When life pulls the rug out from under us, we have a tendency to focus on what we’ve lost, to dwell on the bruises from the fall. Sometimes, however, if we take a minute to look beyond those things, we unearth long-forgotten hardwood floors, or kitschy tile made chic again by time, or maybe we find the hideous linoleum that reminds us why we bought the rug in the first place. Whatever we find, that rediscovery has the potential to make novelties of old things. My mother’s death has, in so many strange ways, made the world new for me. But it’s not only the world that has been made new; I’ve unearthed uncharted territory in myself as well. I’ve come to understand how much of my self-narrative has depended on that between-ness.

Lately, I feel myself grasping for the vestiges of that feeling, that comfort of being nestled effortlessly between those parts of myself and between cultures with my mother at the center.
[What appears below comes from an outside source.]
First-principles data

Q: What does r²SCAN give for C<sub>N</sub> in MoNa<sub>5</sub>NO<sub>4</sub> (No. 63) (site fraction 1/4)?
A: The energy of substitution is 3.77 eV.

That longing has manifested itself in intense cravings for all the foods of my youth. For the cold rice drink (shikhye) that my mother would give us on special occasions when people came over for lunch. For rice mixed with water, the gruel of my early childhood, served with an array of banchan. For green onion pancakes (pajeon) with cilantro and fish/lemon dipping sauce. For Omelet rice (omurice).  For, oh god, delicious noodles in black bean sauce (jjajang myeon). For those chewy pink candies wrapped in rice paper. For weird shrimp crackers (Saewookkang). For Korean moonpies, (Chocopie). And, of course, for Pepero.* Sure, I can make a lot of this at home and I can find the rest at one of the three Korean markets in town, but most of these things never taste quite the same as they did back then. The tastebuds of my childhood—that hadn’t yet learned to love truffle oil and brie, that considered Red #40 and Blue #1 essential to making food more compelling and tasty—have left me perpetually wanting. Moreover, my mother’s death has left me endlessly in search of her distinct and refined notes in those dishes that I haven’t been able to discover elsewhere or replicate exactly on my own. Some things live only in the past.
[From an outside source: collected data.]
Computed values

Compound & Space group & Method & Remark & Formation energy per atom [eV/atom] \\
\hline
InGa2N2As & No. 44 & MS-B86bl & doubtful: it includes the strain energy of another functional's geometry & 0.04 \\
HfNb3In2 & No. 1 & DFT (PBEsol) & doubtful: it relaxed to a cell whose proportions differ from the given one's by over 8% & -0.04 \\
Mg3SnSTe3 & No. 8 & DFT (PBEsol) & - & -0.77 \\
CaIrPtSi2 & No. 129 & HSE06 hybrid DFT & doubtful: it includes the strain energy of another functional's geometry & -1.05 \\
K2Ni4TeSe3 & Amm2 & MS1 & doubtful: it includes the strain energy of another functional's geometry & -0.46 \\
Ga6Al2N7P & No. 156 & HSE06 hybrid DFT & - & -0.63 \\
Fe3CoSn4 & No. 229 & DFT (PBEsol) & not the ground state & 0.17 \\
PbF3 & No. 225 & DFT-LDA & doubtful: it includes the strain energy of another functional's geometry & -2.22 \\
orthorhombic RuB2 & - & MACE-MPA-0 (machine-learned potential) & - & -0.31 \\
NbMo3S4Se4 & No. 187 & vdW-DF2 & - & -0.77 \\
MgLa4Cu & P4/mmm & HSE06 hybrid DFT & - & -0.08 \\
fergusonite LuNbO4 & - & DFT (PBEsol) & - & -3.20 \\
Zr2IClBr4 & No. 38 & r2SCAN+D3(BJ) & - & -1.78 \\
SnZn3S4 & P-43m & DFT (PBEsol) & - & -0.55 \\
GeBiTe3 & No. 162 & PBEsol+D3 & - & -0.14 \\
NbV2Ga3F18 & No. 2 & WC & doubtful: it includes the strain energy of another functional's geometry & -2.68 \\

*This little treat even has its own day. Supposedly, at its inception, people gave boxes of Pepero to those they loved with wishes for growing “taller and thinner, like Pepero.” Insert your own wide-eyed emoticon. Only in Korea, ya’ll. Weirdest marketing scheme ever, right? At some point Pepero day became a kind of Valentines-esque observance on November 11. Any Korean friends out there want to comment about whether or not this is still observed?

Tomorrow, my mother would have turned 59. By way of grieving or celebrating (I’m not sure which), I’ve decided to remake the room that I made for my mother to die in. I’ll give it a fresh coat of paint. I’ll buy new bedding. Maybe I’ll buy a new rug. Maybe I’ll learn the past tense. Maybe I’ll go buy all the things that I’m craving just in case there’s some latent magic to be found in the bounty. Maybe I’ll say hello to those women one morning as I walk by. Who knows? In any case, I’m making space again. This time, however, it’s for all of the things that we will be after and because of my mother, rather than all of the things that we won’t be without her.